## WHAT NEEDS TO BE DONE
According to the passage on "The Face of Helene Bournouw," what is the name of the magazine in which the story apparently first appeared?

## SELECTED EXTRACT
----------

Apparently, this story was first published in a magazine called Collage.  While hunting, in vain, for any references online to Collage that were not about "The Face of Helene Bournouw," I learned that this story was the basis for a 1998 TV presentation.  After appearing in a magazine that is lost to history, and before being immortalized on the boob tube, "The Face of Helene Bournouw" was collected in Love Ain't Nothing But Sex Misspelled in 1968 and then, in 1975, in the oft-reprinted Deathbird Stories

After the understated, down-to-earth prose and believable true-to-life characters in Bradbury's "Heavy Set," Ellison's turn-everything-up-to-eleven style ("In the perfect minds of Gods too perfect even to have been conjured by mortals, there never existed a love as drenched in empathy as the love between Helene Bournouw and the man she accepted gratefully"), his try-hard "literary" slosh ("These are the sounds in the night: First, the sound of darkness, lapping at the edges of a sea of movement, itself called silence...second, the fingertip-sensed sound of the cyclical movement of the universe as it gnaws its way through the dust-film called Time...last, the animal sounds of two people making love") and his bewildering metaphors ("there was never a passion such as this: straight as steel ties to an indecipherable horizon") made me groan at how much time they wasted and how little information they conveyed, and then laugh at their ridiculousness.  Maybe these lines, from the first page of the story, are supposed to be bad?  Like, as a joke?  They certainly fail to conjure images, set a mood, make a point, or add to the plot.

----------

## PROVIDED INFORMATION

Calculated properties

| Formula | Symmetry | System | Theory | Remark | Result |
|---|---|---|---|---|---|
| wurtzite GaN | P63mc | P on Ga's site, charge +2, atom: Ga with 4 N at 1.92 to 2.07 Å, 3.2 Å from the defect | DFT (r2SCAN) | - | Bader charge of Ga (ground state) 1.62 e; change in the Bader charge of Ga (from the perfect crystal) 0.01 e |
| the gas-phase ion-pair formation e⁻ + Zr(CF3)Cl3 → ZrCl3⁺ + CF3⁻ + e⁻ | - | - | r²SCAN-D4//ωB97X-D3(BJ) | not checked against measurements | thermochemical threshold energy at 0 K 8.93 eV |
| gaseous Ge(SH)⁺ | - | singlet, cation of: (sulfanyl)germanium | ωB97X-D3(BJ) | - | zero-point energy 0.230 eV |
| interstitial O in amorphous Ga-Zn-O with an Ga/Zn atomic ratio of 1/1 | - | at a site where it rests at charge 0 as a peroxide ion, with O bonded to Zn at 2.02 Å, Ga at 2.04 Å, Zn at 2.25 Å, and O bonded to Zn at 1.99 Å, Zn at 2.02 Å | HSE06 (relaxed in HSE06) | a learned potential made the glass; not checked against measurements, and a related check on crystals missed; one site in one model | effective correlation energy U -0.72 eV |
| amorphous Al2O3 with 7.2 OH/nm² | - | reaction WF6 → WF5* + F* at a full inhibitor layer of acetic acid (bound by AcOH + OH* → C2H3O2* + H2O; 5.4 per nm²), 1.11 nm² supercell, gas pressure 10 Pa | transition-state theory on ωB97M-V//r²SCAN+rVV10 | not checked against measurements; from a constrained structure, not a true saddle; one patch of a glass that a learned potential made; other bonds change too; the product can fall back, so it assumes a further step that takes 1 s; the reference layer relaxed to a lower form; the slab has a lower form; with estimated vibrations | log10 of the net rate per site in s⁻¹, ignoring competing reactions (250 °C) -16.3; log10 of the net rate per site in s⁻¹, ignoring competing reactions (400 °C) -15.4; log10 of the net rate per site in s⁻¹, ignoring competing reactions (550 °C) -14.9 |
| α-cristobalite SiO2(101) surface with 4.9 single silanols/nm² | - | etch step (*O)3SiF + PF3(g) → (*O)2SiF2 + *OPF2 (PF3 breaking the Si-O back bond), 1.63 nm² surface cell | r²SCAN+rVV10 | - | zero-point correction to the activation barrier (from the adsorbed state) -0.02 eV; zero-point correction to the transition-state energy (relative to the separated reactants) 0.00 eV; zero-point correction to the adsorption energy before reaction 0.02 eV; zero-point correction to the reaction energy (from the separated reactants to the product) 0.04 eV |
| C54 TiSi2 | No. 70 | Be_{Ti} | DFT (r2SCAN) | not checked against measurements | relaxation volume -2.3 Å³; slope of the formation energy with tensile biaxial strain in the (001) plane 47 meV/%; slope of the formation energy with tensile strain under uniaxial stress along [100] 59 meV/% |
| otherwise H-covered Si(110) | - | reaction SiH3CH3(g) → SiH2CH3* + H* (dissociative adsorption; SiH2CH3 goes to the Ge atom and H to the Si atom) at two bonded surface atoms (bare Si and bare Ge), 1.25 nm² cell | transition-state theory on HSE06-D3(BJ)//r²SCAN+rVV10 with a CCSD(T) cluster correction | r2SCAN+rVV10 missed its lab check on barriers | log10 of the rate of crossing the barrier in s⁻¹ (from the gas at 1 Torr, per free site, 400 °C) 0.3; log10 of the rate of crossing the barrier in s⁻¹ (from the gas at 1 Torr, per free site, 600 °C) 0.6; log10 of the rate of crossing the barrier in s⁻¹ (from the gas at 1 Torr, per free site, 800 °C) 0.9; log10 of the rate of crossing the barrier in s⁻¹ (from the gas at 1 Torr, per free site, 1000 °C) 1.1; log10 of the rate constant of crossing the barrier in s⁻¹ (from the adsorbed state, 400 °C) 8.1; log10 of the rate constant of crossing the barrier in s⁻¹ (from the adsorbed state, 600 °C) 9.1 |
| clean Rh(111) | - | N atom (in NH2; bonded to 2 H, and to 2 Rh of the surface; one of 2 alike) of the adsorbed product of the step N2H4 → NH2* + NH2* (N2H4 dissociates at its N-N bond), surface coverage 1.01 nm⁻² | r²SCAN+rVV10 | the product may have lower forms | bond length N-H 1.02 Å; bond length N-Rh (to the surface) 2.06 Å; height above the adsorbate-free surface's top heavy atom 1.7 Å |
| CF3C(O)CHC(CF)O/Ru(0001) | - | - | optB88-vdW//rev-vdW-DF2 | the same calculation in rev-vdW-DF2 missed its lab check | formation energy (against H2O(g), CH4(g), HF(g) and H2(g)) 7.28 eV |
| a-In–Ga–Zn–O with cation ratio In:Ga:Zn = 3:2:1 | - | In atom (bonded to 5 O; to 6 O without the defect; 2.25 Å from the defect) at an O vacancy (charge 0; the missing O was bonded to 2 In and 1 Ga; nearest metals In at 1.8 Å, In at 2.3 Å, Ga at 2.6 Å, Ga at 3.0 Å and Ga at 3.3 Å) | DFT (r2SCAN) | such values missed their lab check, which had only other elements; a learned potential made the glass; it may ionize in a larger cell | quadrupole coupling C_Q of ¹¹⁵In -193 MHz; field-gradient asymmetry η 0.63 |
| [SnCl2(H2O)4]2+ (solvent: water) | - | geometry: octahedral, multiplicity: 1 | B3LYP-D4/C-PCM with no outer waters | - | bond length from Sn to Cl 2.353 Å; shortest bond length from Sn to water 2.156 Å; longest bond length from Sn to water 2.174 Å |
| 4H-SiC | - | As_{Si}-O_{i} pair, 4H polytype, charge 0, spin 1/2, on the quasi-cubic site of Si, about C1 symmetry, nucleus: C with 4 Si at 1.88 to 1.90 Å, 3.52 Å from the atom with the most spin | r²SCAN on HSE06 geometries | this charge is never the stable one; probably depends on the cell's size; in a test radical the isotropic part was over 25% off the all-electron value | isotropic ¹³C hyperfine coupling a 33.4 MHz; axial ¹³C hyperfine coupling b (A∥ = a + 2b) 0.25 MHz |
| C | No. 227 | Au_{C}, neutral defect with 3 unpaired electrons, concentration 1 × 10²⁰ cm⁻³ | PBEsol (partly with r²SCAN force constants) + T-matrix and Boltzmann transport | the same calculation in r2SCAN missed its lab check; leaves out scattering by the defect's spin or reorientation; from a small supercell, whose images affect the defect strongly | mean phonon-defect scattering rate (4 THz) 400 ns⁻¹; mean phonon-defect scattering rate (6 THz) 96 ns⁻¹; mean phonon-defect scattering rate (8 THz) 42 ns⁻¹; mean phonon-defect scattering rate (12 THz) 46 ns⁻¹; mean phonon-defect scattering rate (16 THz) 110 ns⁻¹; mean phonon-defect scattering rate (24 THz) 110 ns⁻¹ |
| gas-phase dissociative electron attachment e⁻ + HfCp2F → HfCpF⁻ + Cp | - | - | ωB97M-V//ωB97X-D3(BJ) | not checked against measurements | thermochemical threshold energy at 0 K 3.94 eV |
| polar orthorhombic (Pca21) HfO2 with Se on 6.25% of the anion sites | - | stress-free Hf32O60Se4 supercell, uniform ferroelectric switching through the tetragonal phase | r²SCAN+rVV10 | the tetragonal structure is no minimum here, so the path may pass by others | volume per cation site (at the transition state) 36.49 Å³; calculated band gap (at the transition state) 2.59 eV |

----------

## RESPONSE AREA
Collage